Your objective |
All lines of the listing below are to be printed again exactly.

Data excerpt |
□ □ □ □ □ □ □
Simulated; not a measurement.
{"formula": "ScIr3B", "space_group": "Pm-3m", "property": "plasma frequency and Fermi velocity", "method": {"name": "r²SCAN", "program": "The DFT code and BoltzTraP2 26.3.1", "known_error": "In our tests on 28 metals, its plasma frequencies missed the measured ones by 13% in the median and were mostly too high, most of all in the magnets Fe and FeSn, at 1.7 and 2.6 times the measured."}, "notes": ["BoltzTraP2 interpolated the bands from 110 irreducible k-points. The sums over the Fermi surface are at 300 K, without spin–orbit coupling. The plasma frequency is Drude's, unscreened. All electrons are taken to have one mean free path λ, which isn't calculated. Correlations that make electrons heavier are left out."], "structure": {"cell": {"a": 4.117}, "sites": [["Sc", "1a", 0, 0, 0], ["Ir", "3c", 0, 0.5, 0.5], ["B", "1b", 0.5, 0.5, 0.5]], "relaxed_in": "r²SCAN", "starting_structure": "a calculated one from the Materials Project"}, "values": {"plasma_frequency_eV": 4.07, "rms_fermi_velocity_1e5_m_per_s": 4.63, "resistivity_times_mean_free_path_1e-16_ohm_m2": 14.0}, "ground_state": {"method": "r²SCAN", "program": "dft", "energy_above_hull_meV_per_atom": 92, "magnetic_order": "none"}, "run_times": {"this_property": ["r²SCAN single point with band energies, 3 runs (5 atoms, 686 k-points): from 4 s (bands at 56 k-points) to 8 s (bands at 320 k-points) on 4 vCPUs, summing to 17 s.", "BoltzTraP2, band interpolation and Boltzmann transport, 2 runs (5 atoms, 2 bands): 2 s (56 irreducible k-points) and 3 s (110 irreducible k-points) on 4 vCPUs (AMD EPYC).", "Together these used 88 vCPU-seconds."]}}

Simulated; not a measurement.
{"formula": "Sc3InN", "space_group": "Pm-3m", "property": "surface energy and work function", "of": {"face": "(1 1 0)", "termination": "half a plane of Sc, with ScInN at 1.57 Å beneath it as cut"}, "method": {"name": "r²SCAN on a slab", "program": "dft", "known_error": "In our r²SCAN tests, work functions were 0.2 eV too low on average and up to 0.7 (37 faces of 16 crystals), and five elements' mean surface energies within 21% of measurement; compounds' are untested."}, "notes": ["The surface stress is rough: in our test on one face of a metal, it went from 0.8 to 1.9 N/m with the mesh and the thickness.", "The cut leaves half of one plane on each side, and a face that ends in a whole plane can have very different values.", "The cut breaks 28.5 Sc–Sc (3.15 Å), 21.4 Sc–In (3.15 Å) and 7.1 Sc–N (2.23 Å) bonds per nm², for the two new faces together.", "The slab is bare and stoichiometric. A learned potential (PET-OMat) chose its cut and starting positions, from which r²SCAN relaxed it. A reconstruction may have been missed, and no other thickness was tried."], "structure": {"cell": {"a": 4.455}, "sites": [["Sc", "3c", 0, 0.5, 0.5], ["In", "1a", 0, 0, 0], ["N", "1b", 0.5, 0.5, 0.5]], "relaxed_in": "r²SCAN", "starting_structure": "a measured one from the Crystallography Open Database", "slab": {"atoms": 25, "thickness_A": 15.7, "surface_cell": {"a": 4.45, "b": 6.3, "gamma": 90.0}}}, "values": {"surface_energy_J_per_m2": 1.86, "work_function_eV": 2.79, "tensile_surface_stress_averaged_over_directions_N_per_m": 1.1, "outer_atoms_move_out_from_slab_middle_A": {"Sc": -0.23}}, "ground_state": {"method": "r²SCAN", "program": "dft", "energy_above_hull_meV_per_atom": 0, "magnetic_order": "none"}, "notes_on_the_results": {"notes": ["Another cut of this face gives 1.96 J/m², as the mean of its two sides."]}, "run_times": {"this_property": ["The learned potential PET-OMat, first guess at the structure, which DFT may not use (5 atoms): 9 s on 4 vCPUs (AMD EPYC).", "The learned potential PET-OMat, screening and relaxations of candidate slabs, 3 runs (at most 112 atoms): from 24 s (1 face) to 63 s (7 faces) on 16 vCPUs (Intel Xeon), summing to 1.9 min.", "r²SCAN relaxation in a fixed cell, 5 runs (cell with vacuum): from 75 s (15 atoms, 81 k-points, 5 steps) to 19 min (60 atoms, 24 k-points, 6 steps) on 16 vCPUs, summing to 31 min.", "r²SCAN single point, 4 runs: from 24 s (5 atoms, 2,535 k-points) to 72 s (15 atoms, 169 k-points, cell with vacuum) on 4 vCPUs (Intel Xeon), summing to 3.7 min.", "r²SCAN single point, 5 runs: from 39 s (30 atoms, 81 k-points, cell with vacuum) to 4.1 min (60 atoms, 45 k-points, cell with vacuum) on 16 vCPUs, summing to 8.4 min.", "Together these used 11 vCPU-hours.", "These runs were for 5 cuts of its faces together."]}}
□ □ □ □ □ □ □
Solved problem |
Simulated; not a measurement.
{"formula": "ScIr3B", "space_group": "Pm-3m", "property": "plasma frequency and Fermi velocity", "method": {"name": "r²SCAN", "program": "The DFT code and BoltzTraP2 26.3.1", "known_error": "In our tests on 28 metals, its plasma frequencies missed the measured ones by 13% in the median and were mostly too high, most of all in the magnets Fe and FeSn, at 1.7 and 2.6 times the measured."}, "notes": ["BoltzTraP2 interpolated the bands from 110 irreducible k-points. The sums over the Fermi surface are at 300 K, without spin–orbit coupling. The plasma frequency is Drude's, unscreened. All electrons are taken to have one mean free path λ, which isn't calculated. Correlations that make electrons heavier are left out."], "structure": {"cell": {"a": 4.117}, "sites": [["Sc", "1a", 0, 0, 0], ["Ir", "3c", 0, 0.5, 0.5], ["B", "1b", 0.5, 0.5, 0.5]], "relaxed_in": "r²SCAN", "starting_structure": "a calculated one from the Materials Project"}, "values": {"plasma_frequency_eV": 4.07, "rms_fermi_velocity_1e5_m_per_s": 4.63, "resistivity_times_mean_free_path_1e-16_ohm_m2": 14.0}, "ground_state": {"method": "r²SCAN", "program": "dft", "energy_above_hull_meV_per_atom": 92, "magnetic_order": "none"}, "run_times": {"this_property": ["r²SCAN single point with band energies, 3 runs (5 atoms, 686 k-points): from 4 s (bands at 56 k-points) to 8 s (bands at 320 k-points) on 4 vCPUs, summing to 17 s.", "BoltzTraP2, band interpolation and Boltzmann transport, 2 runs (5 atoms, 2 bands): 2 s (56 irreducible k-points) and 3 s (110 irreducible k-points) on 4 vCPUs (AMD EPYC).", "Together these used 88 vCPU-seconds."]}}

Simulated; not a measurement.
{"formula": "Sc3InN", "space_group": "Pm-3m", "property": "surface energy and work function", "of": {"face": "(1 1 0)", "termination": "half a plane of Sc, with ScInN at 1.57 Å beneath it as cut"}, "method": {"name": "r²SCAN on a slab", "program": "dft", "known_error": "In our r²SCAN tests, work functions were 0.2 eV too low on average and up to 0.7 (37 faces of 16 crystals), and five elements' mean surface energies within 21% of measurement; compounds' are untested."}, "notes": ["The surface stress is rough: in our test on one face of a metal, it went from 0.8 to 1.9 N/m with the mesh and the thickness.", "The cut leaves half of one plane on each side, and a face that ends in a whole plane can have very different values.", "The cut breaks 28.5 Sc–Sc (3.15 Å), 21.4 Sc–In (3.15 Å) and 7.1 Sc–N (2.23 Å) bonds per nm², for the two new faces together.", "The slab is bare and stoichiometric. A learned potential (PET-OMat) chose its cut and starting positions, from which r²SCAN relaxed it. A reconstruction may have been missed, and no other thickness was tried."], "structure": {"cell": {"a": 4.455}, "sites": [["Sc", "3c", 0, 0.5, 0.5], ["In", "1a", 0, 0, 0], ["N", "1b", 0.5, 0.5, 0.5]], "relaxed_in": "r²SCAN", "starting_structure": "a measured one from the Crystallography Open Database", "slab": {"atoms": 25, "thickness_A": 15.7, "surface_cell": {"a": 4.45, "b": 6.3, "gamma": 90.0}}}, "values": {"surface_energy_J_per_m2": 1.86, "work_function_eV": 2.79, "tensile_surface_stress_averaged_over_directions_N_per_m": 1.1, "outer_atoms_move_out_from_slab_middle_A": {"Sc": -0.23}}, "ground_state": {"method": "r²SCAN", "program": "dft", "energy_above_hull_meV_per_atom": 0, "magnetic_order": "none"}, "notes_on_the_results": {"notes": ["Another cut of this face gives 1.96 J/m², as the mean of its two sides."]}, "run_times": {"this_property": ["The learned potential PET-OMat, first guess at the structure, which DFT may not use (5 atoms): 9 s on 4 vCPUs (AMD EPYC).", "The learned potential PET-OMat, screening and relaxations of candidate slabs, 3 runs (at most 112 atoms): from 24 s (1 face) to 63 s (7 faces) on 16 vCPUs (Intel Xeon), summing to 1.9 min.", "r²SCAN relaxation in a fixed cell, 5 runs (cell with vacuum): from 75 s (15 atoms, 81 k-points, 5 steps) to 19 min (60 atoms, 24 k-points, 6 steps) on 16 vCPUs, summing to 31 min.", "r²SCAN single point, 4 runs: from 24 s (5 atoms, 2,535 k-points) to 72 s (15 atoms, 169 k-points, cell with vacuum) on 4 vCPUs (Intel Xeon), summing to 3.7 min.", "r²SCAN single point, 5 runs: from 39 s (30 atoms, 81 k-points, cell with vacuum) to 4.1 min (60 atoms, 45 k-points, cell with vacuum) on 16 vCPUs, summing to 8.4 min.", "Together these used 11 vCPU-hours.", "These runs were for 5 cuts of its faces together."]}}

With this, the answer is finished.